When we first moved in we had the Science Channel, and it was soon taken away. For one brief period we could watch the show, and Morgan Freeman narrated the heck out of it. And then it was gone. Through the wormhole, as it were.

Worked. Emailed. Read. We also visited World Market, where I was told to come back on Tuesday, or possibly Thursday, to find the thing I’d wanted on Monday. The young lady at the front walked me through two of the stands at the front, did not find it and made a phone call. “Come back,” she said in a hopeful, helpful way. And so we did.

And we looked, not finding the item du jour again. And then another lady helped me find the proper label. That was a nice service. I like World Market, and you will too.

See? They made it easy for me to spend my money there today.

Then we started birthday shopping. The Yankee has a particular item on her list, and now we must find it. So we’re looking for summer sales, and hit three stores, finding the right size, but the wrong details, or the right details but the wrong size, and so on. We’ll hit a few more stores tomorrow.

In the meantime, the farmers market, where we picked up a watermelon, cantaloupe, okra and peaches. Dropped them off at home and visited one of the neighborhood parks.

The Southeastern Raptor Rehabilitation Center was performing an owl release, and they turned it into a big evening party. Live music, food, raffles, bouncing things for the kids, Aubie, the winged ones. I made a video:

And when we got back home we rode our bikes, a quick seven mile evening.

Very warm, nice summer day, lovely in every way.
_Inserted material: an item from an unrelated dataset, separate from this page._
We ran rev-vdW-DF2 on the reaction MoH2(Cp)* → MoH2* + (Cp)* on Mo/N-terminated β-Mo2N(001) (remark: this method missed its lab check; no saddle, and the path may rise further) and found that its forward barrier on the proposed reaction coordinate, measured from the adsorbed reactant is 1.37 eV. We ran rev-vdW-DF2 on the decomposition of chemisorbed or physisorbed SiHF$_2$ to surface-bound SiF$_2$ and H on Co/Si-terminated CoSi(100) (remark: this method missed its lab check; a stray imaginary mode, so a lower structure may lie near; no saddle was found on the path; the top lies below the separated reactants or products) and found that its forward barrier on the proposed reaction coordinate, measured from the adsorbed reactant is 0.18 eV. We ran optB88-vdW//rev-vdW-DF2 on the reaction CNCO* → CN* + CO* on Ru(10-15) (remark: the same calculation in rev-vdW-DF2 missed its lab check; no saddle was found on the path) and found that its forward barrier on the proposed reaction coordinate, measured from the adsorbed reactant is 0.00 eV. We ran RPBE//rev-vdW-DF2 on the reaction Ti(N(CH3)2)(Cp)* → Ti(Cp)* + N(CH3)2* on Si-terminated C49-TiSi2(021) (axes a < c < b) (remark: no saddle was found on the path; the top lies below the separated reactants or products) and found that its forward barrier on the proposed reaction coordinate, measured from the adsorbed reactant is -0.11 eV.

Hope yours was too.


28
Jul 11

Travel day

Spent today in the lovely, polite Portland airport where the teenagers who work at Wendy’s neither understand or agree with what their corporate overlords are telling them and where the TSA agents are very chatty about their work problems and don’t seem especially concerned about performing their jobs.

Also, they are not able to distinguish between gel and liquid, so take that public education system.

And then there was five hours in the cramped exit row of a plane. Really, Delta, we pick the exit rows for the space (and, yes, the responsibility, because I at least trust myself) but this plane’s blueprints had a flaw somewhere.

And then we whisked through the Atlanta airport, to the shuttle, to the car and then back home, where the old lady at Cracker Barrel locked the door in our face with a smile. Hey, you don’t want my money, that’s fine. I’ll happily spend it somewhere else forever.

I tend to get indignant about my capitalism after nine hours of travel.

So we visited Mellow Mushroom, which should have been closed based on their door, but the neon burned, and the pizza cooked because, sure man, whatever. I love Mellow Mushroom. I like spending my money there. (See how that works?)

Anyway, here’s Smith Hall at Lewis & Clark, where we’ve spent the last five days writing.

SmithHall

Successful trip, nice mini-vacation, a small new section of the country explored and approved of (Congratulations, Thomas Jefferson) and looking forward to a return trip in some future temperate season. We lost two hours and about 30 degrees of July in this trip. There’s nothing wrong with that at all.

Anyway, those are apple trees. They are dropping fruit and squirrels and kids are handling the rest. The squirrels are fearless:

squirrel

You could get so close that you could catch that guy. But you couldn’t have gotten him through TSA or into Cracker Barrel.